Given two absolutely continuous probability measures $\mu,\sigma \in \mathcal P_2(\mathbb R^n)$ and two maps $T_1, T_2$ such that $$(T_1 \circ T_2)_\#\sigma =\mu$$ where $(\cdot)_{\#}$ denotes the pushforward operator. I saw that it is a general property that
$$(T_1 \circ T_2)_\#\sigma={T_1}_{\#}({T_2}_{\#}\sigma)$$
How can one make sense of this or see this?
If I'm not wrong, for a probability $\mu$ and a map $T$, one defines $$T_\# \mu(A) := \mu(T^{-1}(A)),$$ for a measurable set $A$, right?

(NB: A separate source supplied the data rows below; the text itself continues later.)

Relaxed structures: Zr2SSeTe2

In Zr2SSeTe2, every Zr atom was replaced by V or Sn. Each began in the structure of Zr2SSeTe2, and the atoms and the lattice relaxed within its symmetry.

V2SSeTe2 (R3m), held on the lattice of Zr2SSeTe2, spin-polarized, relaxed in rVV10:
{"group": "R3m", "cell": {"a": 3.814, "c": 39.953}, "sites": [["S", "3a", 0, 0, 0.7012], ["Se", "3a", 0, 0, 0.2059], ["Te", "3a", 0, 0, 0.1254], ["Te", "3a", 0, 0, 0.6254], ["V", "3a", 0, 0, 0.3386], ["V", "3a", 0, 0, 0.8372]]}

Relaxed crystal structures

Mg2Zn3Se5 (I-4m2), relaxed in r2SCAN:
{"group": "I-4m2", "cell": {"a": 4.077, "c": 29.02}, "sites": [["Zn", "2a", 0, 0, 0], ["Mg", "4e", 0, 0, 0.3989], ["Zn", "4e", 0, 0, 0.2022], ["Se", "4f", 0, 0.5, 0.048], ["Se", "4f", 0, 0.5, 0.6543], ["Se", "2c", 0, 0.5, 0.25]]}

Mg2Ga2Se5 (Imm2), relaxed in r2SCAN:
{"group": "Imm2", "cell": {"a": 3.949, "b": 19.87, "c": 5.995}, "sites": [["Ga", "4d", 0, 0.4098, 0], ["Mg", "4d", 0, 0.1951, 0.9985], ["Se", "2b", 0, 0.5, 0.7479], ["Se", "4d", 0, 0.0933, 0.7425], ["Se", "4d", 0, 0.3055, 0.7697]]}

Mg2Zn3Se5 (R3m), relaxed in r2SCAN:
{"group": "R3m", "cell": {"a": 4.078, "c": 50.194}, "sites": [["Zn", "3a", 0, 0, 0], ["Zn", "3a", 0, 0, 0.3977], ["Zn", "3a", 0, 0, 0.7955], ["Mg", "3a", 0, 0, 0.1961], ["Mg", "3a", 0, 0, 0.5994], ["Se", "3a", 0, 0, 0.0488], ["Se", "3a", 0, 0, 0.4466], ["Se", "3a", 0, 0, 0.8444], ["Se", "3a", 0, 0, 0.2474], ["Se", "3a", 0, 0, 0.6508]]}

Mg2Zn3Se5 (R3m), relaxed in PBE:
{"group": "R3m", "cell": {"a": 4.122, "c": 50.7}, "sites": [["Zn", "3a", 0, 0, 0], ["Zn", "3a", 0, 0, 0.3979], ["Zn", "3a", 0, 0, 0.7959], ["Mg", "3a", 0, 0, 0.1964], ["Mg", "3a", 0, 0, 0.5995], ["Se", "3a", 0, 0, 0.0489], ["Se", "3a", 0, 0, 0.4468], ["Se", "3a", 0, 0, 0.8448], ["Se", "3a", 0, 0, 0.2476], ["Se", "3a", 0, 0, 0.6508]]}

Relaxed crystal structures

Rb3BAs2 (C2/c), relaxed in HSEsol:
{"group": "C2/c", "cell": {"a": 9.678, "b": 9.376, "c": 9.527, "beta": 110.84}, "sites": [["Rb", "4e", 0, 0.1496, 0.25], ["Rb", "8f", 0.2049, 0.4463, -0.0181], ["B", "4e", 0, 0.7835, 0.25], ["As", "8f", 0.1272, 0.2202, 0.6423]]}

RbZnAs (P63/mmc), relaxed in HSEsol:
{"group": "P6_3/mmc", "cell": {"a": 4.211, "c": 10.822}, "sites": [["Rb", "2a", 0, 0, 0], ["Zn", "2c", "1/3", "2/3", 0.25], ["As", "2d", "1/3", "2/3", 0.75]]}

RbCdAs (P63/mmc), relaxed in HSEsol:
{"group": "P6_3/mmc", "cell": {"a": 4.508, "c": 10.675}, "sites": [["Rb", "2a", 0, 0, 0], ["Cd", "2c", "1/3", "2/3", 0.25], ["As", "2d", "1/3", "2/3", 0.75]]}

Rb2AuAs (Cmcm), relaxed in HSEsol:
{"group": "Cmcm", "cell": {"a": 10.381, "b": 7.654, "c": 6.447}, "sites": [["Rb", "8g", 0.1703, 0.6528, 0.25], ["Au", "4a", 0, 0, 0], ["As", "4c", 0, 0.2461, 0.25]]}

RbAu2As (I41/amd), relaxed in HSEsol:
{"group": "I4_1/amd", "origin": 2, "cell": {"a": 5.864, "c": 15.392}, "sites": [["Rb", "4b", 0, 0.25, 0.375], ["Au", "8c", 0, 0, 0], ["As", "4a", 0, 0.75, 0.125]]}

RbAg2As (I41/amd), relaxed in HSEsol:
{"group": "I4_1/amd", "origin": 2, "cell": {"a": 5.717, "c": 15.965}, "sites": [["Rb", "4b", 0, 0.25, 0.375], ["Ag", "8c", 0, 0, 0], ["As", "4a", 0, 0.75, 0.125]]}

RbHgAs (P63/mmc), relaxed in HSEsol:
{"group": "P6_3/mmc", "cell": {"a": 4.526, "c": 10.648}, "sites": [["Rb", "2a", 0, 0, 0], ["Hg", "2c", "1/3", "2/3", 0.25], ["As", "2d", "1/3", "2/3", 0.75]]}

RbCdAs (P-6m2), relaxed in HSEsol:
{"group": "P-6m2", "cell": {"a": 4.496, "c": 5.415}, "sites": [["Rb", "1a", 0, 0, 0], ["Cd", "1d", "1/3", "2/3", 0.5], ["As", "1f", "2/3", "1/3", 0.5]]}

RbCdAs (P4/nmm), relaxed in HSEsol:
{"group": "P4/nmm", "origin": 2, "cell": {"a": 4.571, "c": 8.201}, "sites": [["Rb", "2c", 0.25, 0.25, 0.6511], ["Cd", "2a", 0.75, 0.25, 0], ["As", "2c", 0.25, 0.25, 0.1937]]}

RbCdAs (Cmcm), relaxed in HSEsol:
{"group": "Cmcm", "cell": {"a": 4.494, "b": 18.481, "c": 4.55}, "sites": [["Rb", "4c", 0, 0.0939, 0.25], ["Cd", "4c", 0, 0.7499, 0.25], ["As", "4c", 0, 0.3372, 0.25]]}

Relaxed structures: TlI

In a sheet of TlI, every Tl atom was replaced by K, Rb or In. Each began in the structure of TlI, and the atoms and the in-plane lattice relaxed within its symmetry.

A sheet of TlI, relaxed in PBEsol (GPAW):
4
Lattice="4.8386 0 0 0 4.8386 0 0 0 16.6915" pbc="T T F"
Tl 2.419 1.21 6.65
I 0 3.629 6.804
I 2.419 1.21 9.887
Tl 0 3.629 10.041

A sheet of KI, relaxed in PBEsol (GPAW):
4
Lattice="4.8794 0 0 0 4.8794 0 0 0 16.3568" pbc="T T F"
I 0 3.66 6.362
K 2.44 1.22 6.517
K 0 3.66 9.84
I 2.44 1.22 9.995

A sheet of RbI, relaxed in PBEsol (GPAW):
4
Lattice="5.0919 0 0 0 5.0919 0 0 0 16.4979" pbc="T T F"
I 0 3.819 6.388
Rb 2.546 1.273 6.494
Rb 0 3.819 10.004
I 2.546 1.273 10.11

A sheet of InI, relaxed in PBEsol (GPAW):
4
Lattice="4.767 0 0 0 4.767 0 0 0 16.4536" pbc="T T F"
In 2.384 1.192 6.488
I 0 3.575 6.801
I 2.384 1.192 9.653
In 0 3.575 9.966

A sheet of KI, held on the lattice of TlI, relaxed in PBEsol (GPAW):
4
Lattice="4.8391 0 0 0 4.8391 0 0 0 16.6915" pbc="T T F"
I 0 3.629 6.522
K 2.42 1.21 6.683
K 0 3.629 10.008
I 2.42 1.21 10.169

Relaxed structures: AgScTe2

In AgScTe2 at 1 GPa, every Sc atom was replaced by Al, Ga or Y. Each began in the structure of AgScTe2, and the atoms and the lattice relaxed at 1 GPa within its symmetry.

AgAlTe2 (P4/mmm), at 1 GPa, relaxed in PBE (Quantum ESPRESSO):
{"group": "P4/mmm", "cell": {"a": 4.128, "c": 5.778}, "sites": [["Ag", "1a", 0, 0, 0], ["Al", "1d", 0.5, 0.5, 0.5], ["Te", "1b", 0, 0, 0.5], ["Te", "1c", 0.5, 0.5, 0]]}

AgGaTe2 (P4/mmm), at 1 GPa, relaxed in PBE (Quantum ESPRESSO):
{"group": "P4/mmm", "cell": {"a": 4.141, "c": 5.814}, "sites": [["Ag", "1a", 0, 0, 0], ["Ga", "1d", 0.5, 0.5, 0.5], ["Te", "1b", 0, 0, 0.5], ["Te", "1c", 0.5, 0.5, 0]]}

AgYTe2 (P4/mmm), at 1 GPa, relaxed in PBE (Quantum ESPRESSO):
{"group": "P4/mmm", "cell": {"a": 4.316, "c": 6.111}, "sites": [["Ag", "1a", 0, 0, 0], ["Te", "1b", 0, 0, 0.5], ["Te", "1c", 0.5, 0.5, 0], ["Y", "1d", 0.5, 0.5, 0.5]]}

Relaxed structures: InGa5P4As2

In InGa5P4As2, one As atom in 4 (next to 2 Ga and 2 In) was replaced by Se or Te. All runs used one cell of 24 atoms, in which the atoms and the lattice relaxed.

InGa5P4As2 (Pm), relaxed in r2SCAN:
{"group": "Pm", "cell": {"a": 6.868, "b": 3.951, "c": 9.689, "beta": 90.05}, "sites": [["As", "1a", 0.0014, 0, 0.7325], ["As", "1b", 0.816, 0.5, 0.0979], ["Ga", "1a", 0.3374, 0, 0.3306], ["Ga", "1a", 0.6559, 0, 0.6671], ["Ga", "1b", 0.1778, 0.5, 0.654], ["Ga", "1b", 0.494, 0.5, 0.9984], ["Ga", "1b", 0.8301, 0.5, 0.3487], ["In", "1a", 0.0067, 0, 0.0002], ["P", "1a", 0.3497, 0, 0.0861], ["P", "1a", 0.6615, 0, 0.4237], ["P", "1b", 0.1714, 0.5, 0.4094], ["P", "1b", 0.498, 0.5, 0.7513]]}

InGa5P4As2 (Pm), relaxed in PBEsol:
{"group": "Pm", "cell": {"a": 6.849, "b": 3.941, "c": 9.661, "beta": 90.04}, "sites": [["As", "1a", 0.0012, 0, 0.7324], ["As", "1b", 0.8159, 0.5, 0.0981], ["Ga", "1a", 0.3375, 0, 0.3305], ["Ga", "1a", 0.6554, 0, 0.6673], ["Ga", "1b", 0.1782, 0.5, 0.6539], ["Ga", "1b", 0.4935, 0.5, 0.998], ["Ga", "1b", 0.8304, 0.5, 0.3494], ["In", "1a", 0.007, 0, 0.0003], ["P", "1a", 0.3499, 0, 0.086], ["P", "1a", 0.6614, 0, 0.4238], ["P", "1b", 0.1717, 0.5, 0.4091], ["P", "1b", 0.4979, 0.5, 0.7513]]}

Se substituting for As (next to 2 Ga and 2 In) in InGa5P4As2 (Pm), 1 in 4, relaxed in r2SCAN:
24
Lattice="0 -7.8928 0 6.9247 -3.9464 0.0179 0.0253 3.9464 9.7263" pbc="T T T"
Ga 3.589 -9.866 0.079
In 6.828 -7.961 0.06
Ga 3.492 -5.92 0.05
In 6.828 -3.878 0.06
P 3.492 -5.92 2.441
P 3.5 -1.973 2.452
As 0.015 -3.939 2.623
As 0.015 -0.008 2.623
Ga 2.4 -7.888 3.249
Ga 2.4 -3.951 3.249
Ga 5.69 -5.92 3.383
Ga 5.707 -1.973 3.39
P 2.365 -3.939 5.614
P 2.365 -0.007 5.614
P 5.746 -5.92 5.757
P 5.745 -1.973 5.766
Ga 1.176 -5.92 6.205
Ga 1.174 -1.973 6.297
Ga 4.595 -3.952 6.501
Ga 4.595 0.006 6.501
As 1.313 -1.973 8.752
Se 1.309 1.973 8.766
P 4.517 -3.934 8.886
P 4.517 -0.012 8.886

Se substituting for As (next to 2 Ga and 2 In) in InGa5P4As2 (Pm), 1 in 4, relaxed in PBEsol:
24
Lattice="0 -7.8781 0 6.8977 -3.9391 0.012 0.017 3.9391 9.7057" pbc="T T T"
Ga 3.481 -5.909 0.049
Ga 3.58 -9.848 0.078
In 6.804 -7.942 0.055
In 6.804 -3.875 0.055
P 3.474 -5.909 2.43
P 3.482 -1.97 2.446
As 0.012 -3.932 2.621
As 0.012 -0.007 2.621
Ga 2.392 -7.874 3.239
Ga 2.392 -3.944 3.239
Ga 5.663 -5.909 3.371
Ga 5.681 -1.97 3.38
P 2.349 -3.931 5.599
P 2.349 -0.008 5.599
P 5.716 -5.909 5.739
P 5.714 -1.97 5.75
Ga 1.167 -5.909 6.193
Ga 1.161 -1.97 6.277
Ga 4.573 -3.945 6.485
Ga 4.573 0.006 6.485
As 1.297 -1.97 8.727
Se 1.3 1.97 8.744
P 4.491 -3.925 8.862
P 4.491 -0.014 8.862

Te substituting for As (next to 2 Ga and 2 In) in InGa5P4As2 (Pm), 1 in 4, relaxed in r2SCAN:
24
Lattice="0 -7.9375 0 6.972 -3.9688 0.0185 0.0262 3.9688 9.7795" pbc="T T T"
In 6.83 -11.745 0.116
Ga 3.683 -9.922 0.101
In 6.83 -8.099 0.116
Ga 3.522 -5.953 0.053
P 3.523 -5.953 2.453
P 3.536 -1.984 2.469
As 0.014 -3.968 2.674
As 0.014 -0.001 2.674
Ga 2.427 -7.937 3.254
Ga 2.427 -3.97 3.254
Ga 5.727 -5.953 3.41
Ga 5.737 -1.984 3.431
P 2.395 -3.948 5.621
P 2.395 -0.021 5.621
P 5.789 -5.953 5.79
P 5.762 -1.984 5.794
Ga 1.179 -5.953 6.097
Ga 1.184 -1.984 6.332
Ga 4.625 -3.981 6.535
Ga 4.625 0.012 6.535
As 1.338 -1.984 8.801
Te 1.29 1.984 8.798
P 4.551 -3.954 8.933
P 4.551 -0.014 8.933

Te substituting for As (next to 2 Ga and 2 In) in InGa5P4As2 (Pm), 1 in 4, relaxed in PBEsol:
24
Lattice="0 -7.9149 0 6.9505 -3.9574 0.0191 0.0272 3.9574 9.7477" pbc="T T T"
In 6.809 -11.713 0.115
Ga 3.673 -9.894 0.102
In 6.809 -8.075 0.115
Ga 3.514 -5.936 0.059
P 3.513 -5.936 2.448
P 3.525 -1.979 2.463
As 0.016 -3.957 2.668
As 0.016 -0.001 2.668
Ga 2.423 -7.914 3.243
Ga 2.423 -3.958 3.243
Ga 5.707 -5.936 3.4
Ga 5.717 -1.979 3.42
P 2.388 -3.935 5.604
P 2.388 -0.023 5.604
P 5.77 -5.936 5.774
P 5.74 -1.979 5.78
Ga 1.173 -5.936 6.069
Ga 1.177 -1.979 6.306
Ga 4.611 -3.97 6.517
Ga 4.611 0.012 6.517
As 1.338 -1.979 8.768
Te 1.289 1.979 8.761
P 4.537 -3.941 8.904
P 4.537 -0.016 8.904

Relaxed crystal structures

NaSnAsTe (P3m1), relaxed in r2SCAN:
{"group": "P3m1", "cell": {"a": 4.294, "c": 7.72}, "sites": [["As", "1a", 0, 0, 0], ["Sn", "1b", "1/3", "2/3", 0.1507], ["Te", "1b", "1/3", "2/3", 0.4934], ["Na", "1c", "2/3", "1/3", 0.7075]]}

NaSnAsTe (Pca21), relaxed in r2SCAN:
{"group": "Pca2_1", "cell": {"a": 7.158, "b": 10.912, "c": 6.676}, "sites": [["Sn", "4a", 0.0931, 0.1058, 0], ["As", "4a", 0.0544, 0.1034, 0.3921], ["Te", "4a", 0.0075, 0.6599, 0.4065], ["Na", "4a", 0.0505, 0.632, 0.9216]]}

AgSiAsTe (Pca21), relaxed in r2SCAN:
{"group": "Pca2_1", "cell": {"a": 6.877, "b": 9.284, "c": 6.427}, "sites": [["Si", "4a", 0.1008, 0.108, 0], ["As", "4a", 0.0718, 0.0976, 0.3752], ["Te", "4a", -0.0132, 0.639, 0.4167], ["Ag", "4a", 0.1329, 0.6878, 1.0214]]}

LiSnAsTe (Pca21), relaxed in r2SCAN:
{"group": "Pca2_1", "cell": {"a": 7.435, "b": 9.136, "c": 7.012}, "sites": [["Sn", "4a", 0.0958, 0.1045, 0], ["As", "4a", 0.0692, 0.1336, 0.378], ["Te", "4a", 0.0498, 0.6403, 0.374], ["Li", "4a", 0.1009, 0.6234, 0.9903]]}

KSnAsTe (Pca21), relaxed in r2SCAN:
{"group": "Pca2_1", "cell": {"a": 7.269, "b": 11.591, "c": 6.958}, "sites": [["Sn", "4a", 0.0938, 0.0981, 0], ["As", "4a", 0.0619, 0.0928, 0.3813], ["Te", "4a", -0.0015, 0.6779, 0.4209], ["K", "4a", 0.0128, 0.6298, 0.9252]]}

LiSn2As3 (Cmc21), relaxed in r2SCAN:
{"group": "Cmc2_1", "cell": {"a": 12.693, "b": 7.354, "c": 6.961}, "sites": [["Li", "4a", 0, 0.3454, 0], ["Sn", "8b", 0.1635, 0.8344, -0.0141], ["As", "8b", 0.1617, 0.8242, 0.3686], ["As", "4a", 0, 0.3349, 0.3612]]}

LiSnAsTe (Pca21), relaxed in PBEsol:
{"group": "Pca2_1", "cell": {"a": 7.367, "b": 9.037, "c": 6.933}, "sites": [["Sn", "4a", 0.1018, 0.1011, 0], ["As", "4a", 0.0617, 0.1408, 0.378], ["Te", "4a", 0.0413, 0.6431, 0.3588], ["Li", "4a", 0.1126, 0.6167, 0.9786]]}

LiSnAsTe (Pmn21), relaxed in PBEsol:
{"group": "Pmn2_1", "cell": {"a": 4.28, "b": 8.865, "c": 6.065}, "sites": [["Sn", "2a", 0, 0.1066, 0], ["As", "2a", 0, 0.8589, 0.7603], ["Te", "2a", 0, 0.3638, 0.7561], ["Li", "2a", 0, 0.6175, 1.004]]}

NaSn2As3 (Cmc21), relaxed in PBEsol:
{"group": "Cmc2_1", "cell": {"a": 13.495, "b": 7.528, "c": 6.555}, "sites": [["Na", "4a", 0, 0.4223, 0], ["Sn", "8b", 0.1598, 0.8537, 0.0963], ["As", "8b", 0.1713, 0.8049, 0.4971], ["As", "4a", 0, 0.2098, 0.3789]]}

LiGe2As3 (Cmc21), relaxed in r2SCAN:
{"group": "Cmc2_1", "cell": {"a": 12.056, "b": 7.022, "c": 6.568}, "sites": [["Li", "4a", 0, 0.3509, 0.005], ["Ge", "8b", 0.1658, 0.842, 0.0001], ["As", "8b", 0.1692, 0.8279, 0.3777], ["As", "4a", 0, 0.3092, 0.3826]]}

LiAlSn2As4 (Pc), relaxed in r2SCAN:
{"group": "Pn", "cell": {"a": 8.27, "b": 7.24, "c": 6.862, "beta": 89.91}, "sites": [["Li", "2a", 0.625, 0.8401, 0.003], ["Al", "2a", 0.376, 0.663, 0.4998], ["Sn", "2a", 0.1246, 0.8244, 0.0003], ["Sn", "2a", 0.8735, 0.6598, 0.5011], ["As", "2a", 0.6144, 0.833, 0.3698], ["As", "2a", 0.1351, 0.8324, 0.3836], ["As", "2a", 0.3872, 0.675, 0.8608], ["As", "2a", 0.8623, 0.6579, 0.8848]]}
Relaxed structures: Fm-3m PbSe(110) on F-43m ScPdSb(110)

1 cell of PbSe(110) on 1 of ScPdSb(110), with [1-10] along [1-10]; the film is strained by +3.0% and +3.0% in the plane and −2.5% along its normal. The learned potential PET-MAD placed the film on the substrate, for up to three pairs of terminations. DFT then relaxed up to 6 Å on each side of the interface, with the rest of the substrate held and the rest of the film rigid, and the same atoms of each slab alone.

The interface (11 Pb, 10 Pd, 10 Sb, 10 Sc and 11 Se atoms), relaxed in r2SCAN+rVV10:
52
Lattice="4.4745 0 0 0 6.3279 0 0 0 57.6" pbc="T T F"
Sb 2.245 6.231 6.959
Pd 0.005 1.503 7.225
Sc 2.242 3.106 7.245
Sb 0.001 3.171 9.345
Sc 0.003 6.318 9.318
Pd 2.237 4.744 9.381
Sb 2.237 0 11.586
Pd 0 1.582 11.586
Sc 2.237 3.164 11.586
Sc 0 0 13.823
Sb 0 3.164 13.823
Pd 2.237 4.746 13.823
Sb 2.237 0 16.061
Pd 0 1.582 16.061
Sc 2.237 3.164 16.061
Sc 0 0 18.298
Sb 0 3.164 18.298
Pd 2.237 4.746 18.298
Sb 2.237 0 20.535
Pd 0 1.582 20.535
Sc 2.237 3.164 20.535
Sb 0.002 3.163 22.766
Pd 2.239 4.749 22.767
Sc 0.002 6.326 22.77
Sb 2.24 0.012 25
Pd 0.003 1.561 25.002
Sc 2.24 3.167 24.987
Pd 2.242 4.734 27.133
Sb 0.005 3.158 27.218
Sc 0.005 0.121 27.374
Se 2.244 0.067 29.188
Pb 2.244 3.06 29.5
Pb 0.008 0.153 31.602
Se 0.007 3.609 31.686
Se 2.245 0.362 33.636
Pb 2.244 3.484 33.7
Pb 0.007 0.337 35.862
Se 0.007 3.501 35.862
Se 2.245 0.337 37.98
Pb 2.245 3.501 37.98
Pb 0.007 0.337 40.099
Se 0.007 3.501 40.099
Se 2.245 0.337 42.218
Pb 2.245 3.501 42.218
Pb 0.007 0.337 44.336
Se 0.007 3.501 44.336
Se 2.245 0.198 46.371
Pb 2.245 3.668 46.382
Pb 0.002 0.389 48.747
Se 0.008 3.546 48.732
Se 2.243 0.251 50.629
Pb 2.246 3.807 50.594

The strained slab of Fm-3m PbSe(110) alone (11 Pb and 11 Se atoms), relaxed in r2SCAN+rVV10:
22
Lattice="4.4745 0 0 0 6.3279 0 0 0 34.56" pbc="T T F"
Se 2.25 0.418 6.751
Pb 2.251 3.174 6.803
Pb 0.013 0.234 8.649
Se 0.014 3.455 8.668
Se 2.251 0.459 10.983
Pb 2.25 3.32 11.004
Pb 0.013 0.325 13.048
Se 0.013 3.488 13.048
Se 2.25 0.325 15.166
Pb 2.25 3.488 15.166
Pb 0.013 0.325 17.285
Se 0.013 3.488 17.285
Se 2.25 0.325 19.403
Pb 2.25 3.488 19.403
Pb 0.013 0.325 21.522
Se 0.013 3.488 21.522
Se 2.251 0.185 23.557
Pb 2.251 3.656 23.568
Pb 0.008 0.376 25.933
Se 0.014 3.533 25.918
Se 2.249 0.238 27.815
Pb 2.252 3.794 27.78

Relaxed crystal structures

Li2Ta4O11 (R-3c), relaxed in HSE06:
{"group": "R-3c", "cell": {"a": 6.209, "c": 36.53}, "sites": [["Li", "12c", 0, 0, 0.1471], ["Ta", "6b", 0, 0, 0], ["Ta", "18e", 0.3585, 0, 0.25], ["O", "12c", 0, 0, 0.0933], ["O", "18e", 0.7558, 0, 0.25], ["O", "36f", 0.0579, 0.287, 0.5311]]}

LiLa2TaO6 (P21/c), relaxed in HSEsol:
{"group": "P2_1/c", "cell": {"a": 5.569, "b": 5.737, "c": 9.618, "beta": 125}, "sites": [["Li", "2a", 0, 0, 0], ["La", "4e", 0.2369, 0.0522, 0.748], ["Ta", "2d", 0.5, 0, 0.5], ["O", "4e", 0.1673, 0.1898, 0.4535], ["O", "4e", 0.2595, 0.7162, 0.447], ["O", "4e", 0.3549, 0.0324, 0.2598]]}

BiTa3O9 (P21/m), relaxed in HSE06:
{"group": "P2_1/m", "cell": {"a": 5.397, "b": 7.564, "c": 8.275, "beta": 92.72}, "sites": [["Bi", "2e", 0.0534, 0.25, 0.441], ["Ta", "2a", 0, 0, 0], ["Ta", "4f", 0.471, 0.005, 0.6985], ["O", "2e", 0.0808, 0.25, 0.9846], ["O", "2e", 0.355, 0.25, 0.6589], ["O", "2e", 0.4352, 0.25, 0.3155], ["O", "4f", 0.1617, 0.5542, 0.7914], ["O", "4f", 0.2658, 0.5329, 0.4691], ["O", "4f", 0.3153, 0.5464, 0.1261]]}

BiTa3O9 (Pnma), relaxed in HSE06:
{"group": "Pnma", "cell": {"a": 6.528, "b": 7.682, "c": 12.582}, "sites": [["Bi", "4c", 0.4555, 0.25, 0.0457], ["Ta", "4a", 0, 0, 0], ["Ta", "8d", 0.7179, -0.0031, 0.2143], ["O", "8d", 0.7141, 0.0279, 0.0442], ["O", "8d", 0.0253, 0.9695, 0.157], ["O", "8d", 0.4091, 0.0317, 0.1675], ["O", "4c", 0.0635, 0.25, 0.0199], ["O", "4c", 0.7043, 0.25, 0.1997], ["O", "4c", 0.3081, 0.25, 0.8095]]}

Then, in your notations: $$\begin{align*} (T_1 \circ T_2)_\#\sigma(A) & = \sigma((T_1\circ T_2)^{-1}(A)) \\ & = \sigma(T_2^{-1}(T_1^{-1}(A))) \\ & = (T_{2\#}\sigma)(T_1^{-1}(A)) \\ & = T_{1\#}(T_{2\#}\sigma)(A). \end{align*}$$ That is, $$(T_1 \circ T_2)_\#\sigma = T_{1\#}(T_{2\#}\sigma).$$